Section 233(1)(a) of the Communications and Multimedia Act (CMA) 1998 criminalises “the improper use of network facilities or services”. Basically, you might get yourself into trouble for posting anything (ie: remarks, comments, pictures, videos, signs) which are false, obscene, indecent, offensive in the Internet with the intent to annoy, harass, abuse or threaten any person.” The person could be anyone, from lay people like you and me, to political figures and members of the royal families. S.233(1)(a) CMA covers one-to-one communication, group chat, public posting and any other interactions using the social media (ie: Facebook, Twitter, Blog and even Whatapps) – there is no limitations on how a person could be charged.
Section 233 CMA: Improper use of network facilities or network service, etc.
(1) A person who—
- by means of any network facilities or network service or applications service knowingly
(i) makes, creates or solicits; and
(ii) initiates the transmission of, any comment, request, suggestion or other communication which is obscene, indecent, false, menacing or offensive in character with intent to annoy, abuse, threaten or harass another person;
(3) A person who commits an offence under this section shall, on conviction, be liable to a fine not exceeding RM50,000 or to imprisonment for a term not exceeding one year or to both and shall also be liable to a further fine of RM1,000 for every day during which the offence is continued after conviction.
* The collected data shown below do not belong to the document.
Relaxed surfaces of NaCu6Ta8O24 (Pm-3)

Miller indices refer to the conventional cell with roughly a = 7.6 Å. A slab's termination, or an adsorbate's site, needn't be the most stable one. Unless it was free, the lattice is the bulk crystal's, which may come from another functional.

A (100) slab (12 Cu, 2 Na, 48 O and 16 Ta atoms, net moment 2.2 μB), relaxed in r2SCAN with the first 28 atoms held:
78
Lattice="7.5841 0 0 0 7.5841 0 0 0 28.6538" pbc="T T F"
O 3.792 1.487 12.677
O 3.792 6.097 12.677
O 1.414 0 12.771
O 6.17 0 12.771
Ta 1.91 1.91 13.124
Ta 5.674 1.91 13.124
Ta 1.91 5.674 13.124
Ta 5.674 5.674 13.124
O 2.357 3.792 13.547
O 5.227 3.792 13.547
O 0 2.263 13.62
O 0 5.321 13.62
Na 0 0 15.034
Cu 3.792 0 15.034
O 2.263 1.414 15.034
O 5.321 1.414 15.034
Cu 0 3.792 15.034
Cu 3.792 3.792 15.034
O 2.263 6.17 15.034
O 5.321 6.17 15.034
O 0 2.263 16.448
O 0 5.321 16.448
O 2.357 3.792 16.521
O 5.227 3.792 16.521
Ta 1.91 1.91 16.944
Ta 5.674 1.91 16.944
Ta 1.91 5.674 16.944
Ta 5.674 5.674 16.944
Na 0.032 0.05 7.353
Cu 3.79 7.58 7.39
O 2.377 1.297 7.558
O 5.204 1.296 7.556
O 2.444 6.164 7.564
O 5.13 6.158 7.563
Cu 3.791 4.51 7.719
Cu 0.001 3.812 8.478
O 0.001 1.985 8.784
O 0 5.64 8.776
O 2.329 3.801 8.99
O 5.258 3.8 8.994
Ta 5.6 1.884 9.25
Ta 1.988 1.887 9.254
Ta 5.636 5.779 9.348
Ta 1.949 5.78 9.352
O 1.458 0.011 9.875
O 6.126 0.01 9.874
O 3.793 1.5 9.93
O 3.792 6.136 9.981
Cu 7.583 3.763 11.231
Cu 3.793 0.031 11.309
Cu 0 0.062 11.272
O 1.458 2.346 11.3
O 6.126 2.345 11.303
O 1.452 5.209 11.294
O 6.129 5.21 11.296
O 1.47 0 17.309
O 6.192 0 17.418
O 3.783 1.533 17.503
O 3.783 6.051 17.502
Cu 7.478 3.791 18.665
Cu 0.031 0 18.847
Cu 4.096 0.001 18.85
O 1.421 2.391 18.899
O 5.959 2.398 18.931
O 1.422 5.192 18.898
O 5.959 5.185 18.93
O 1.391 -0.001 20.361
O 5.333 -0.001 20.422
Ta 1.59 1.965 20.697
Ta 5.483 1.976 20.68
Ta 1.591 5.618 20.696
Ta 5.483 5.607 20.679
O 3.457 1.798 21.019
O 3.458 5.785 21.018
O 1.542 3.792 21.321
O 5.287 3.792 21.288
O 7.25 1.798 21.353
O 7.25 5.785 21.352

A (110) slab (12 Cu, 2 Na, 48 O and 16 Ta atoms, net moment 2 μB), relaxed in r2SCAN with the first 31 atoms held:
78
Lattice="7.5841 0 0 0 10.7255 0 0 0 25.0395" pbc="T T F"
Ta 1.91 0 11.126
Ta 5.674 0 11.126
O 3.792 0.615 11.109
Cu 0 2.681 11.146
Cu 3.792 2.681 11.146
O 0 5.963 11.065
Cu 0 8.044 11.146
Cu 3.792 8.044 11.146
O 3.792 4.747 11.183
Ta 1.91 5.363 11.166
Ta 5.674 5.363 11.166
O 0 10.125 11.227
O 1.414 1.6 12.227
O 6.17 1.6 12.227
O 2.357 6.993 12.197
O 5.227 6.993 12.197
O 1.487 4.348 12.813
O 6.097 4.348 12.813
O 2.263 9.725 12.827
O 5.321 9.725 12.827
O 3.792 2.718 13.212
O 0 8.125 13.227
Na 0 0 13.827
Cu 3.792 0 13.827
Ta 1.91 2.701 13.827
Ta 5.674 2.701 13.827
Cu 0 5.363 13.827
Ta 1.91 8.024 13.827
Ta 5.674 8.024 13.827
O 0 2.601 14.428
O 3.792 8.007 14.443
O 2.249 4.216 7.556
O 5.336 4.216 7.556
O 1.455 9.579 7.56
O 6.127 9.581 7.561
O 0 2.562 7.89
Na 0.001 5.213 7.929
O 3.792 7.862 7.854
Cu 3.792 5.264 8.329
Cu 0 10.633 8.337
O 7.583 7.464 8.414
Ta 1.878 2.723 8.541
Ta 5.706 2.724 8.541
Ta 1.935 8.118 8.49
Ta 5.648 8.118 8.491
O 3.793 2.232 8.64
O 1.478 0.856 9.444
O 6.106 0.857 9.445
O 2.256 6.208 9.439
O 5.326 6.208 9.439
O 1.465 3.627 10.137
O 6.119 3.628 10.137
O 2.303 8.986 10.13
O 5.28 8.985 10.131
O 2.201 0.915 14.826
O 5.375 0.893 14.834
O 1.536 6.268 14.816
O 6.046 6.295 14.812
O 1.444 9.037 15.426
O 6.174 9.075 15.44
O 5.258 3.64 15.457
O 2.355 3.669 15.466
Ta 1.884 5.399 16.429
Ta 5.663 0.039 16.473
Ta 1.947 0.152 16.533
Ta 5.718 5.517 16.497
Cu 0.058 8.081 16.64
Cu 3.857 2.722 16.658
O 0.042 0.062 16.882
O 0.058 4.689 16.858
O 3.825 5.404 16.892
O 3.852 10.033 16.893
Cu 6.777 3.045 17.217
Cu 2.973 8.392 17.22
O 5.551 1.647 17.438
O 1.739 7.009 17.408
O 6.183 6.988 17.429
O 2.419 1.624 17.455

- In 2016, a 76-year-old man Pa Ya, was arrested by the police for allegedly posting a picture insulting the Prime Minister in a Whatsapp group chat. The man, was arrested in Petaling Jaya, and taken into custody for investigation in Johor.
- In 2015, “Letak Jawatan” Facebook page administrator Joe Haidy Sulaiman was investigated for allegedly defaming the Prime Minister.
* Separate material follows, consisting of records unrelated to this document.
Relaxed structures: V3Mo2

One point defect at a time was put into V3Mo2: V vacancy (next to 7 Mo and 7 V); V-on-Mo antisite. The perfect cell has 35 atoms. Its lattice was held, and the atoms relaxed.

A neutral V vacancy (next to 7 Mo and 7 V) in V3Mo2 (R-3m), 35-atom cell, relaxed in r2SCAN:
{"group": "R3", "cell": {"a": 11.232, "c": 13.567}, "sites": [["Mo", "3a", 0, 0, 0.401], ["Mo", "3a", 0, 0, 0.5988], ["Mo", "9b", 0.0477, 0.2385, 0.069], ["Mo", "9b", 0.0508, 0.2399, 0.2652], ["Mo", "9b", 0.1412, 0.714, 0.6001], ["Mo", "9b", 0.1496, 0.7109, 0.405], ["V", "3a", 0, 0, 0.2036], ["V", "3a", 0, 0, 0.9997], ["V", "9b", 0.0441, 0.2339, 0.8687], ["V", "9b", 0.0462, 0.2391, 0.6639], ["V", "9b", 0.0498, 0.2393, 0.4636], ["V", "9b", 0.1419, 0.7124, 0.2021], ["V", "9b", 0.1426, 0.7166, 0.7968], ["V", "9b", 0.1436, 0.7157, 0.9989]]}

A neutral V vacancy (next to 7 Mo and 7 V) in V3Mo2 (R-3m), 35-atom cell, relaxed in PBEsol:
{"group": "R3", "cell": {"a": 11.191, "c": 13.377}, "sites": [["Mo", "3a", 0, 0, 0.401], ["Mo", "3a", 0, 0, 0.5994], ["Mo", "9b", 0.0476, 0.2384, 0.0685], ["Mo", "9b", 0.0505, 0.2398, 0.2654], ["Mo", "9b", 0.1411, 0.7139, 0.6002], ["Mo", "9b", 0.1491, 0.7111, 0.4045], ["V", "3a", 0, 0, 0.2029], ["V", "3a", 0, 0, 0.999], ["V", "9b", 0.0443, 0.234, 0.8681], ["V", "9b", 0.0463, 0.2391, 0.6643], ["V", "9b", 0.0497, 0.2391, 0.4642], ["V", "9b", 0.1419, 0.7126, 0.2018], ["V", "9b", 0.1429, 0.7165, 0.7972], ["V", "9b", 0.1434, 0.7155, 0.9991]]}

A neutral V-on-Mo antisite in V3Mo2 (R-3m), 35-atom cell, relaxed in r2SCAN:
{"group": "R3", "cell": {"a": 11.232, "c": 13.567}, "sites": [["Mo", "3a", 0, 0, 0.4036], ["Mo", "9b", 0.0476, 0.238, 0.2651], ["Mo", "9b", 0.0478, 0.238, 0.0689], ["Mo", "9b", 0.1435, 0.7145, 0.5975], ["Mo", "9b", 0.1441, 0.7136, 0.4008], ["V", "3a", 0, 0, 0.2042], ["V", "3a", 0, 0, 0.5956], ["V", "3a", 0, 0, 0.7952], ["V", "3a", 0, 0, 0.9997], ["V", "9b", 0.0468, 0.238, 0.6661], ["V", "9b", 0.047, 0.2363, 0.4653], ["V", "9b", 0.0476, 0.2382, 0.8691], ["V", "9b", 0.1422, 0.7135, 0.2031], ["V", "9b", 0.1423, 0.7141, 0.0006], ["V", "9b", 0.1429, 0.7146, 0.7975]]}

A neutral V-on-Mo antisite in V3Mo2 (R-3m), 35-atom cell, relaxed in PBEsol:
{"group": "R3", "cell": {"a": 11.191, "c": 13.377}, "sites": [["Mo", "3a", 0, 0, 0.4033], ["Mo", "9b", 0.0478, 0.2382, 0.2653], ["Mo", "9b", 0.0479, 0.2381, 0.0685], ["Mo", "9b", 0.1434, 0.7146, 0.5979], ["Mo", "9b", 0.1441, 0.7136, 0.4006], ["V", "3a", 0, 0, 0.2037], ["V", "3a", 0, 0, 0.5964], ["V", "3a", 0, 0, 0.7958], ["V", "3a", 0, 0, 0.9998], ["V", "9b", 0.0467, 0.2376, 0.6661], ["V", "9b", 0.0471, 0.2364, 0.4655], ["V", "9b", 0.0475, 0.2382, 0.8688], ["V", "9b", 0.1423, 0.7141, 0.0005], ["V", "9b", 0.1424, 0.7134, 0.2026], ["V", "9b", 0.1429, 0.7147, 0.7978]]}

- In 2015, Sarawak Report was charged and investigated, and access to its website was blocked for publishing unverified information relating to the Prime Minister and 1MDB;
Under Section 233(1)(b) CMA, the Prosecutor are not required to establish the knowledge of the accused being annoyed or abused. This would mean the targeted person does not actually need to feel annoyed, harrassed or insulted. All the Prosecutor has to do is to establish the intention of the accused to annoy, abuse, threaten or harass the other person. In PP v Rutinin Suhaimin (2013), the High Court judge has confirmed that intention to annoy, abuse, or harass can be inferred, and it is unnecessary to call the victim of the annoying remarks to attend court as witness.
In short: if you have said/post something in the social media to annoy or insult a person (whether you mean it or not), and even if the person had not actually been insulted (because he/she had not view those words/pictures), you might still get yourself in trouble under s.233 CMA.
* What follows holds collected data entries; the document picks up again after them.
Relaxed structures: Zr4NbGa3

In Zr4NbGa3, a fraction x of the Nb atoms was replaced by Mo. Every composition used one cell of 16 atoms with 2 of these sites, and the atoms and the lattice relaxed.

Zr4NbGa3 (I4/mcm), relaxed in r2SCAN:
{"group": "I4/mcm", "cell": {"a": 10.774, "c": 5.305}, "sites": [["Ga", "4a", 0, 0, 0.25], ["Ga", "8h", 0.1583, 0.3417, 0.5], ["Nb", "4b", 0, 0.5, 0.25], ["Zr", "16k", 0.0809, 0.2198, 0]]}

Zr4NbGa3 (I4/mcm), relaxed in PBEsol:
{"group": "I4/mcm", "cell": {"a": 10.688, "c": 5.235}, "sites": [["Ga", "4a", 0, 0, 0.25], ["Ga", "8h", 0.1587, 0.3413, 0.5], ["Nb", "4b", 0, 0.5, 0.25], ["Zr", "16k", 0.0809, 0.2204, 0]]}

Zr4NbGa3 (I4/mcm), relaxed in r2SCAN+SOC:
{"group": "I4/mcm", "cell": {"a": 10.771, "c": 5.306}, "sites": [["Ga", "4a", 0, 0, 0.25], ["Ga", "8h", 0.1583, 0.3417, 0.5], ["Nb", "4b", 0, 0.5, 0.25], ["Zr", "16k", 0.081, 0.2198, 0]]}

Zr4NbGa3 (I4/mcm), relaxed in HSE06:
{"group": "I4/mcm", "cell": {"a": 10.759, "c": 5.311}, "sites": [["Ga", "4a", 0, 0, 0.25], ["Ga", "8h", 0.1582, 0.3418, 0.5], ["Nb", "4b", 0, 0.5, 0.25], ["Zr", "16k", 0.0808, 0.2197, 0]]}

Zr8NbMoGa6 (I-42m), relaxed in PBEsol:
{"group": "I-42m", "cell": {"a": 10.641, "c": 5.215}, "sites": [["Ga", "4c", 0, 0.5, 0], ["Ga", "8i", 0.1572, 0.1572, 0.256], ["Mo", "2b", 0, 0, 0.5], ["Nb", "2a", 0, 0, 0], ["Zr", "16j", 0.0813, 0.2788, 0.7506]]}

Zr8NbMoGa6 (I-42m), relaxed in r2SCAN+SOC:
{"group": "I-42m", "cell": {"a": 10.721, "c": 5.287}, "sites": [["Ga", "4c", 0, 0.5, 0], ["Ga", "8i", 0.1567, 0.1567, 0.2561], ["Mo", "2b", 0, 0, 0.5], ["Nb", "2a", 0, 0, 0], ["Zr", "16j", 0.0813, 0.2795, 0.7504]]}

Zr8NbMoGa6 (I-42m), relaxed in HSE06:
{"group": "I-42m", "cell": {"a": 10.7, "c": 5.298}, "sites": [["Ga", "4c", 0, 0.5, 0], ["Ga", "8i", 0.1563, 0.1563, 0.2565], ["Mo", "2b", 0, 0, 0.5], ["Nb", "2a", 0, 0, 0], ["Zr", "16j", 0.0813, 0.2796, 0.7505]]}

Zr4MoGa3 (I4/mcm), relaxed in PBEsol:
{"group": "I4/mcm", "cell": {"a": 10.587, "c": 5.203}, "sites": [["Ga", "4a", 0, 0, 0.25], ["Ga", "8h", 0.1557, 0.3443, 0.5], ["Mo", "4b", 0, 0.5, 0.25], ["Zr", "16k", 0.0815, 0.2221, 0]]}

Zr4MoGa3 (I4/mcm), relaxed in r2SCAN+SOC:
{"group": "I4/mcm", "cell": {"a": 10.664, "c": 5.273}, "sites": [["Ga", "4a", 0, 0, 0.25], ["Ga", "8h", 0.1549, 0.3451, 0.5], ["Mo", "4b", 0, 0.5, 0.25], ["Zr", "16k", 0.0816, 0.2215, 0]]}

Zr4MoGa3 (I4/mcm), relaxed in HSE06:
{"group": "I4/mcm", "cell": {"a": 10.643, "c": 5.28}, "sites": [["Ga", "4a", 0, 0, 0.25], ["Ga", "8h", 0.1541, 0.3459, 0.5], ["Mo", "4b", 0, 0.5, 0.25], ["Zr", "16k", 0.0818, 0.2215, 0]]}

While the aim of these sections is to promote responsibility and accountability for Internet users, the problem with s.233 CMA lies in its extremely subjective interpretation. There is no definition or guidance whatsoever explaining what constitutes “indecent, obscene, false, menacing, or offensive in character with intent to annoy, abuse, threaten or harass.” As a result, this gives the Police an extremely wide discretion to charge and investigate people for exchanging opinions, and this arguably infringes our right to freedom of speech and right to privacy. The Malaysian Bar had on many occasions openly criticised the misuse of s.233 CMA and called for amendments. It is hope that amendments to the Act will happen soon, because the ability to express our opinion freely is essential to bring about meaningful progress to the society.